December 22, 2010
Every now and again comes along an idea that’s so brilliantly simple that you wish you’d thought of it yourself—but that’s also so ace that it gives you a little glow that other gals out there felt it was important to do.
Revolutionary Women, in short, is a collection of usable stencils of all the female subversives you may never have heard of, complete with a short and eye-opening bio of each. The very cool designs got my scissors snapping, but the text gave me pause for thought: these otherwise unrecognisable faces stand for lives—and for many stories I had never heard.
For example, anarcha-feminist Emma Goldman, who was born in Russia, but later moved to the US, giving speaking tours that demanded the overthrow of capitalism. She was deported back to the country of her birth, was threatened with deportation again for criticising the Bolshevik regime, and ended up joining the Spanish Civil War aged 67. Or Harriet Tubman, who was born into slavery in the American South, but grew up to escape to the north and make trips back to kidnap and free other slaves.
The 30 women featured are all feisty and rebellious, but not necessarily perfect or even successful: several of these revolutionaries, just like male ones, felt that violence and even murder were vital for ultimate freedom and independence. Many suffered terrible tragedies. But all deserve to be known—and the book argues concisely for and against the politics of turning people into icons, and using their faces as graffiti art.

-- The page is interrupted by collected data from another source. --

Estimates, from a fitted model

Columns: ML-estimated band-gap energy [eV]; ML-estimated ion-clamped dielectric constant; ML-estimated enthalpy of formation [eV/atom]
Sr2Mn2Se2.82Au0.18S15 is 1.9, 5.8, -0.63
AgNdO2 is 3.4, 4.44, -2.37
Cs2Ga2O5 is 4.1, 2.99, -1.90
KPrSiSe4 is 2.7, 5.4, -1.45
Eu2GeO4 is 2.3, 3.76, -2.87
GaP0.56Sb0.44 is 1.5, 11.4, -0.37
CsSbS1Se1 is 2.0, 5.6, -0.78
HgSnN2 is 0.9, 8.0, 0.24
Cr2PtO8 is 1.3, 5.9, -1.27
Cu0.5GePb1.75S3.6O0.4 is 1.6, 7.8, -0.57
K6Ta3.51Nb0.49Se22 is 1.6, 6.2, -0.84
potassium thioarsenite is 3.0, 3.56, -1.12
Rb2Cu(SeO3)2 is 2.8, 3.05, -1.35
TlAu0.1Cu0.9S2 is 1.1, 9.8, -0.25
RbPbCO3F is 4.3, 3.17, -1.88
Pr0.7Ce1.3O3 is 2.3, 4.17, -3.77
KTi2Br7 is 2.1, 3.46, -1.59
SiC0.8N0.2 is 3.3, 6.2, -0.50
K3Nb2SbSe11 is 1.5, 6.5, -0.80
Cu1.968Ag0.082Mn0.98Sn0.99Se4 is 1.2, 9.5, -0.45
La3CBr5 is 1.0, 6.0, -1.93
La3YFeSb2S10 is 0.9, 7.7, -1.60
ZnSbAgSe4 is 1.2, 8.7, -0.35
RbK2AuO2 is 2.3, 3.18, -1.20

monoclinic potassium barium neptunium sulfide K3Ba2NpS6 (space group C2/m) by ML-DFT (r2SCAN) => electronic dielectric permittivity ε_el (r2SCAN meta-GGA) 4.47
triclinic rubidium nickel fluoride RbNiF3 (space group P1) by ML-hybrid DFT (HSE06) => high-frequency dielectric constant 2.28
tetragonal cadmium calcium zinc fluoride CdCaZn2F8 (space group I-4) by ML-DFT (r2SCAN) => high-frequency dielectric constant 2.41
trigonal Mg7MnO6(AsO4)2 (space group P3) by ML-r2SCAN+U and HSE06 => high-frequency dielectric constant 3.09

Output of a DFT surrogate (not first-principles results)

amorphous Ge28Te72; ML-r2SCAN+D3 (remark: a learned potential made the glass); estimated bandgap energy with band tails omitted: 0.91 eV
a-Ge–Si–As–Te (34 at.% Ge, 10 at.% Si, 11 at.% As and 45 at.% Te); ML-HSE06 (remark: a learned potential made the glass); estimated bandgap energy with band tails omitted: 1.35 eV
a-La0.48Si0.26Ti0.26Ox; ML-HSE06 (remark: a learned potential made the glass); estimated bandgap with tail states: 4.87 eV
amorphous As72Mg28 oxynitride with 21% N; ML-r2SCAN (remark: a learned potential made the glass); estimated bandgap with tail states: 2.74 eV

* (101̄1) Sr₂Cd₂Sb₂O surface (P6₃/mmc, no. 194), from the bulk band edges: ML-HSE ionization potential 3.51 eV
* AlNF (Cmcm, no. 63): ML-r²SCAN mean electron effective mass 0.68 electron masses
* film of trigonal TiTe₂(0001) on tetragonal InGaP₂(100) [zincblende (110)]: ML-r2SCAN+rVV10 with HSE06 band edges (remark: this method failed a lab check) electron barrier 1.29 eV
* CdCaCuF₆ (P3̄1c, no. 163): ML-r²SCAN hole mass 25.4 m_e
* (150) ordered MgZr₀.₂Ti₀.₈O₃ surface (Cmm2, no. 35): ML-r²SCAN ionization potential 6.64 eV
* interface between Ir₂Si and Ga₂AsSb(001): ML-r2SCAN with HSE06 band edges (remark: this method failed a lab check) electron barrier 0.18 eV
* La₄Ta₃Cu₃NiIr (Amm2, no. 38): ML-r²SCAN bulk modulus 88 GPa
* (0001) CsIr₄Al₃Si surface (P31m, no. 157): ML-r2SCAN+rVV10 surface energy 0.20 J/m²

Revolutionary Women grew out of a zine by all-female collective Queen of the Neighbourhood—and in her foreword, QOTN member Tui Gordon argues why the project is ultimately necessary: “It came from the simple question of ‘Who and where are our revolutionary women icons?’ All the revolutionary icons and pin-ups are men: Che Guevara, Mao, Gandhi, Nelson Mandela, Malcolm X, Martin Luther King, Subcomandante Marcos . . .
“[This book is] a swift kick to the groin of deep-rooted patriarchal history and [provides] pure enjoyment of staunch women and the ardor of revolution.”